All of these other characters added little to the narrative. If anything they showed Lalami’s writing weaknesses since they are all told in the same way. They are meant to make us see how different these characters are from each other, but really, they just provide us with a quick and unsubtle info-dump of their lives until now (a whole history dumbed down and rammed with a paragraph or two) and had no impact (emotional or otherwise) to the main story. In fact, they water down what could have been a poignant story of a fraught family history. If I were to cut half of these chapters, the story wouldn’t suffer one bit.
These ‘extra’ character all used the same language and thought patterns.
There were these painful attempts to make us see through the eyes of Anderson, an elderly man (and we can tell his age only because he sees a woman and thinks ‘little lady’), A.J., the son of this man, Efraín, the man who witnessed the hit and run, Coleman, the detective who is investigating it, and Jeremy, an Iraqi War veteran…seeing through their perspective added 0 layers to their characters. Not having their point of view wouldn’t alter the way we perceive them, quite the opposite instead. I would have found them more believable without reading from their povs.
I often forgot who was narrating the story because they sounded so much alike one another. Which isn’t great given that they should have very little in common. It was only if they actually stated their political views or profession on the page that I would know whose point of view I was reading from.
The story tries hard to be this tapestry of different accounts and perspectives but ends up being a poorly written monologue which wasn’t sure wherever it should sound like a series of ‘confessions’ (which I personally think would have worked) in which each character gives their view on the victim and or his family or if they were just random snippets of different types of people.
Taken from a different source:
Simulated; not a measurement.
{"formula": "Ir3InGa2", "space_group": "P4/mmm", "property": "relaxed structure and formation energy", "method": {"name": "r²SCAN", "program": "our DFT code", "known_error": "On alloys and other crystals with few anions or none in our tests, it missed measured formation enthalpies by 0.05 eV per atom and volumes by 1.5% on average. Its competing phases and elements may have used any of our builds. Put on one zero, their energies agreed within 0.13 meV per atom in nine of ten, but about one magnetic run in fifty ended in another state."}, "notes": ["A learned potential took the relaxation's first steps, and DFT finished it. No distortion of lower symmetry was looked for, except any that an order of spins or orbitals brings, so the crystal may be unstable against one.", "The values with spin–orbit coupling rest on a further run, with no atom moved. All the others leave it out. In our tests on six compounds, our DFT code and VASP differed by 0.01 eV per atom on average in the coupling's effect on the formation energy.", "The hull is built from a list of measured and predicted phases of these elements, in the same method. Most of those were relaxed by a learned potential and then loosely by DFT, which in a few left the potential's cell as it was.", "In our tests the cohesive energies of 22 transition metals missed by 0.4 eV per atom on average, and a compound carries its elements' errors in proportion.", "The states at the Fermi level are averaged over about 0.1 eV.", "A label such as Ir1 counts that element's sites, in the structure's order.", "The formation energy is relative to fcc Ir, tetragonal In and α-Ga.", "Our list of phases has no other structure of this formula, so none was compared."], "values": {"formation_energy_eV_per_atom": -0.36, "energy_above_hull_meV_per_atom": 14, "cohesive_energy_eV_per_atom": 5.27, "band_gap_eV": 0.0, "states_at_fermi_level_per_eV_per_atom": 0.29, "unenhanced_sommerfeld_coefficient_mJ_per_K2_per_mol_of_atoms": 0.68, "density_g_per_cm3": 15.51, "volume_Å3_per_atom": 14.83, "magnetic_order": "none", "formation_energy_with_spin_orbit_eV_per_atom": -0.333, "band_gap_with_spin_orbit_eV": 0.0, "states_at_fermi_level_with_spin_orbit_per_eV_per_atom": 0.28, "dimensions_of_bonding": 3, "is_polar": false, "nearest_neighbours_Å": {"Ir–Ga": 2.58, "Ir–In": 2.86}, "neighbours": {"Ir1": "8 Ga at 2.64 Å and 6 Ir (4 at 2.99 and 2 at 3.05 Å)", "Ir2": "4 Ga at 2.58 Å, 4 In at 2.86 Å and 5 Ir (4 at 2.99 and 1 at 3.05 Å)", "In": "8 Ir at 2.86 Å and 4 In at 2.99 Å", "Ga": "8 Ir (4 at 2.58 and 4 at 2.64 Å) and 4 Ga at 2.99 Å"}, "shortest_distances_of_other_pairs_Å": {"In–Ga": 3.41}, "lowest_mixture_of_other_formulas": [{"formula": "IrGa", "space_group": "C2/m", "share_of_atoms": 0.5, "formation_energy_eV_per_atom": -0.441, "structure_is_by_analogy": true}, {"formula": "Ir2In2Ga", "space_group": "Immm", "share_of_atoms": 0.417, "formation_energy_eV_per_atom": -0.368, "structure_is_from": "Alexandria"}, {"formula": "Ir", "share_of_atoms": 0.083}], "energy_above_that_mixture_meV_per_atom": 14}, "structure": {"cell": {"a": 2.988, "c": 9.964}, "sites": [["Ir", "1a", 0, 0, 0], ["Ir", "2g", 0, 0, 0.3059], ["In", "1d", 0.5, 0.5, 0.5], ["Ga", "2h", 0.5, 0.5, 0.1582]], "relaxed_in": "r²SCAN", "before_relaxation": {"source": "a calculated one from the Alexandria database", "space_group": "P4/mmm", "cell": {"a": 3.022, "c": 10.04}, "sites": [["Ir", "1a", 0, 0, 0], ["Ir", "2g", 0, 0, 0.306], ["In", "1d", 0.5, 0.5, 0.5], ["Ga", "2h", 0.5, 0.5, 0.1582]]}}, "notes_on_the_results": {"notes": ["The IrGa in the mixture lies 11 meV per atom below a measured form, which is in space group Pm-3m (COD 1523837).", "The relaxed crystal is itself among the listed phases, one from Alexandria.", "No lower state came from starting with parallel spins."]}, "run_times": {"relaxation_and_ground_state": ["The learned potential PET-MAD, first guess at the structure, which DFT may not use (6 atoms): 13 s on 4 vCPUs (Intel Xeon).", "Our DFT code, r²SCAN single point, 5 runs (6 atoms): from 6 s (128 k-points, spin-polarised) to 11 s (972 k-points) on 4 vCPUs, summing to 36 s.", "Our DFT code, r²SCAN relaxation, 2 runs (6 atoms): 7 s (432 k-points, 5 steps) and 10 s (972 k-points, 4 steps) on 4 vCPUs (AMD EPYC 9R45).", "Our DFT code, r²SCAN single point with band energies (6 atoms, 486 k-points, bands at 241 k-points): 27 s on 4 vCPUs (Intel Xeon Platinum 8259CL).", "Our DFT code, r²SCAN single point with density of states (6 atoms, 200 k-points, 1,600-point k-mesh for the density of states): 7 s on 4 vCPUs (AMD EPYC 9R45).", "Our DFT code, r²SCAN+SOC single point with density of states (6 atoms, 200 k-points, 1,600-point k-mesh for the density of states): 20 s on 4 vCPUs (AMD EPYC 9R45).", "Together these used 8.0 vCPU-minutes."]}}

Maybe if it had been all written from the third point of view it would have worked, and I wouldn’t have found their voices so jarringly similar.
At times it seemed that these extra characters were merely there to offer a bigger picture of Driss’s death, that they would only talk about things relating to him and or the events after his hit and run but that wasn’t always clear. We were given all this information about these characters which suggested that their chapters would add something to the overall narrative…but that wasn’t the case either. They are quite clearly ‘not the focus’ and yet so many pages are wasted on them. Their chapters don’t add anything to the story or to their characters. It didn’t make us understand them more or any such thing.
There was also this tendency to describe a scene from different point of views (first we would see it from Nora, then Jeremy, then Coleman) which was used like some sort of cheap ‘party trick’. Maybe it would have worked if these characters didn’t sound so much like the same person.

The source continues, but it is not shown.